(Analysis by Benjamin Qi)

We can use bitmask DP and construct the sequence in order. Let $cur$ be the bitmask representing the cows which have already been chosen and let $res[cur]$ be the maximum possible length of the sequence for this state. Furthermore, let $mask[cur]$ be the bitmask representing the pies that are chosen by these cows and $tot[i]$ be the bitmask representing the pies which cow $i$ enjoys. Then we can only add cow $i$ to the sequence if $mask[cur]\neq (mask[cur]\&tot[i])$.

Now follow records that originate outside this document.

First-principles data

With DFT (r2SCAN), we obtain for Li$_{3}$ScNi$_{2}$ (#227) a formation energy of -0.01 eV per atom.
Calculations on BiPt$_{6}$O$_{8}$ (#200) with DFT (r2SCAN) yield a formation energy of -0.61 eV per atom.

DFT results

SrAl4O7 in C2/c
functional: G₀W₀@r²SCAN
minimum vertical gap from one-shot GW before the excitonic correction: 7.01 eV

When marcasite-type OsAs₂ (+1% biaxial strain in the (010) plane) is calculated with MACE-MPA-0 (machine-learned potential), the strain energy is 4.081 meV/atom and the half-trace of the in-plane stress tensor (compression negative) is 3.753 GPa. We ran rigid-ion Morse (force field) on BaSrTi2O6 (Fm-3m) (-2% uniaxial strain along [001]) and found that its strain energy is 2.490 meV/atom and its uniaxial stress (tension positive) is -3.263 GPa. When ordered CsSnCl₁.₅Br₁.₅ (Pmm2) (+2.4% biaxial strain in the (001) plane) is calculated with PET-OMAD-S (machine-learned potential), the strain energy is 4.193 meV/atom and the half-trace of the in-plane stress tensor (compression negative) is 0.734 GPa. We ran CHGNet 0.3.0 (machine-learned potential) on ordered Cd₀.₂₅Zn₀.₇₅Te (P3m1) (+2.4% biaxial strain in the (0001) plane, other dimensions held) and found that its strain energy is 7.672 meV/atom and its half-trace of the in-plane stress tensor (compression negative) is 1.648 GPa. We ran bond-order (force field) on ordered Cd₀.₅Zn₀.₅Te (R3m) (-4.5% biaxial strain in the (0001) plane, other dimensions held) and found that its strain energy is 39.42 meV/atom and its half-trace of the in-plane stress tensor (compression negative) is -5.340 GPa. We ran DFT-PBE on Rb₄Si₂GeCS₂ (Cm) (+2.4% uniaxial strain along [100], other dimensions held) and found that its strain energy is 1.498 meV/atom and its uniaxial stress (tension positive) is 0.699 GPa. We ran GFN1-xTB (tight binding) on anatase TiO2 (I41/amd) (+2.4% uniaxial strain along [001]) and found that its strain energy is 1.283 meV/atom and its uniaxial stress (tension positive) is 1.673 GPa. When Fe₂Se₃O₉ (P6₃/m) (-1.5% uniaxial strain along [0001]) is calculated with CHGNet 0.3.0 (machine-learned potential) (remark: not the ground state), the strain energy is 0.639 meV/atom and the uniaxial stress (tension positive) is -0.778 GPa. We ran PET-OMat-S+D3(BJ) (machine-learned potential) on Cd3ZnSe2Te2 (Cm) (-2% uniaxial strain along [001]) and found that its strain energy is 1.601 meV/atom and its uniaxial stress (tension positive) is -0.836 GPa. We ran revPBE on ordered Cd₀.₅Hg₀.₅Se (P4̄m2) (+0.5% biaxial strain in the (001) plane) and found that its strain energy is 0.157 meV/atom and its half-trace of the in-plane stress tensor (compression negative) is 0.167 GPa. We ran DFT-PBE on ordered TiSi₀.₅Ge₀.₅ (Pmmm) (-0.75% biaxial strain in the (001) plane) (remark: doubtful) and found that its strain energy is 1.378 meV/atom. We ran DFT-PBE on a two-dimensional (2D) nanosheet of ordered BiSbTe₁.₅Se₁.₅ (+0.8% biaxial strain in its plane) and found that its strain energy is 0.692 meV/atom and its average in-plane stress (tensile positive) is 0.541 N/m. When O3-NaCoO2 (R-3m) (+2.4% uniaxial strain along [1-100]) is calculated with vdW-DF2, the strain energy is 4.543 meV/atom and the uniaxial stress (tension positive) is 5.857 GPa. We ran MACE-MPA-0 (machine-learned potential) on hexagonal ErSi₂ (-1% uniaxial strain along [0001]) and found that its strain energy is 0.741 meV/atom and its uniaxial stress (tension positive) is -1.261 GPa. When HfWSbP (Imm2) (+1.2% biaxial strain in the (001) plane) is calculated with PET-MAD-S 1.6 (machine-learned potential), the strain energy is 4.509 meV/atom and the half-trace of the in-plane stress tensor (compression negative) is 3.163 GPa. We ran PET-OMAD-S (machine-learned potential) on ordered Y₃Sc₀.₅Ga₀.₅N₄ (P2/m) (-1.2% biaxial strain in the (001) plane) and found that its strain energy is 4.494 meV/atom and its half-trace of the in-plane stress tensor (compression negative) is -4.576 GPa. When ordered W₀.₂₅Mo₀.₇₅SSe (P3m1) (+1% biaxial strain in the (0001) plane) is calculated with MACE-MPA-0+D3(BJ) (machine-learned potential), the strain energy is 3.338 meV/atom and the half-trace of the in-plane stress tensor (compression negative) is 2.723 GPa. We ran DFT (LDA) on Ga6AsSb5 (Cm) (+0.75% shear strain between [001] and [010]) and found that its strain energy is 0.106 meV/atom and its stress in shear is 0.175 GPa. We ran DFT (LDA) on WSSe (P-3m1) (+1.5% shear strain between [1-100] and [11-20]) and found that its strain energy is 1.221 meV/atom and its stress in shear is 1.420 GPa. When HfZrO4 (I41/a) (-1.2% uniaxial strain along [001]) is calculated with PET-OMat-S (machine-learned potential), the strain energy is 1.324 meV/atom and the uniaxial stress (tension positive) is -3.196 GPa. We ran PET-MAD-S 1.6+D3(BJ) (machine-learned potential) on ordered Sn₀.₅Si₀.₅C (P3m1) (-2% uniaxial strain along [0001]) and found that its strain energy is 6.789 meV/atom and its uniaxial stress (tension positive) is -8.425 GPa. We ran PET-OMat-S (machine-learned potential) on TiTaNbN₃ (Imm2) (+1.2% shear strain between [010] and [100]) and found that its strain energy is 0.378 meV/atom and its stress in shear is 0.992 GPa. When 1T-SnSe2 (P-3m1) (+1% uniaxial strain along [1-100]) is calculated with rev-vdW-DF2, the strain energy is 0.662 meV/atom and the uniaxial stress (tension positive) is 0.786 GPa. When ordered SnS₀.₅Se₁.₅ (Pm) (+2.4% uniaxial strain along [001]) is calculated with PBE+D3(BJ), the strain energy is 3.953 meV/atom and the uniaxial stress (tension positive) is 2.171 GPa.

It's easy to implement a solution that runs in $O(M2^M)$ time.

Any reasonable solution which is polynomial in $N$ should pass.

We can solve this problem in $O(N^3).$ Let $dp[l][r]$ denote the maximum number of cows such that the set of eaten pies is a subset of the range $l\ldots r.$ Then we can write

$$dp[l][r]:=\max_{l\le i<r}(dp[l][i]+dp[i+1][r]).$$
Furthermore, suppose that the last cow in the sequence ate pie $i$ for some $l\le i\le r.$ Then if there exists an interval $[a,b]$ such that $l\le a\le i\le b\le r,$ we can write
$$dp[l][r]:=\max(dp[l][r],dp[l][i-1]+dp[i+1][r]+mx[i][l][r]),$$
where $mx[i][l][r]$ is the maximum weight over all cows $[l_i,r_i]$ satisfying $l\le l_i\le i\le r_i\le r.$ Our answer will be the value of $dp[0][N-1].$

This DP can be computed in $O(N^3)$ time.

#include <bits/stdc++.h>
using namespace std;

typedef long long ll;
typedef vector<int> vi;

#define FOR(i,a,b) for (int i = (a); i < (b); ++i)
#define F0R(i,a) FOR(i,0,a)
#define ROF(i,a,b) for (int i = (b)-1; i >= (a); --i)
#define R0F(i,a) ROF(i,0,a)
#define trav(a,x) for (auto& a: x)

#define pb push_back
#define rsz resize
#define sz(x) int(x.size())

template<class T> bool ckmax(T& a, const T& b) {
return a < b ? a = b, 1 : 0; }

void setIO(string name) {
ios_base::sync_with_stdio(0); cin.tie(0);
freopen((name+".in").c_str(),"r",stdin);
freopen((name+".out").c_str(),"w",stdout);
}

const int MX = 300;

int N,M,dp[MX][MX];
int mx[MX][MX][MX];
vi w,l,r;

int main() {
setIO("pieaters");
cin >> N >> M;
w.rsz(M); l.rsz(M), r.rsz(M);
F0R(i,M) {
cin >> w[i] >> l[i] >> r[i];
l[i] --,r[i] --;
FOR(j,l[i],r[i]+1)
ckmax(mx[j][l[i]][r[i]],w[i]);
}
F0R(i,N) {
R0F(j,i+1) FOR(k,i,N) {
if (j) ckmax(mx[i][j-1][k],mx[i][j][k]);
if (k < N-1) ckmax(mx[i][j][k+1],mx[i][j][k]);
}
}
R0F(a,N) FOR(b,a,N) {
FOR(c,a,b) ckmax(dp[a][b],dp[a][c]+dp[c+1][b]);
FOR(c,a,b+1) if (mx[c][a][b]) { // among all those covering c >= a
int res = mx[c][a][b];
if (c > a) res += dp[a][c-1];
if (c < b) res += dp[c+1][b];
ckmax(dp[a][b],res);
}
}
cout << dp[0][N-1] << "\n";
}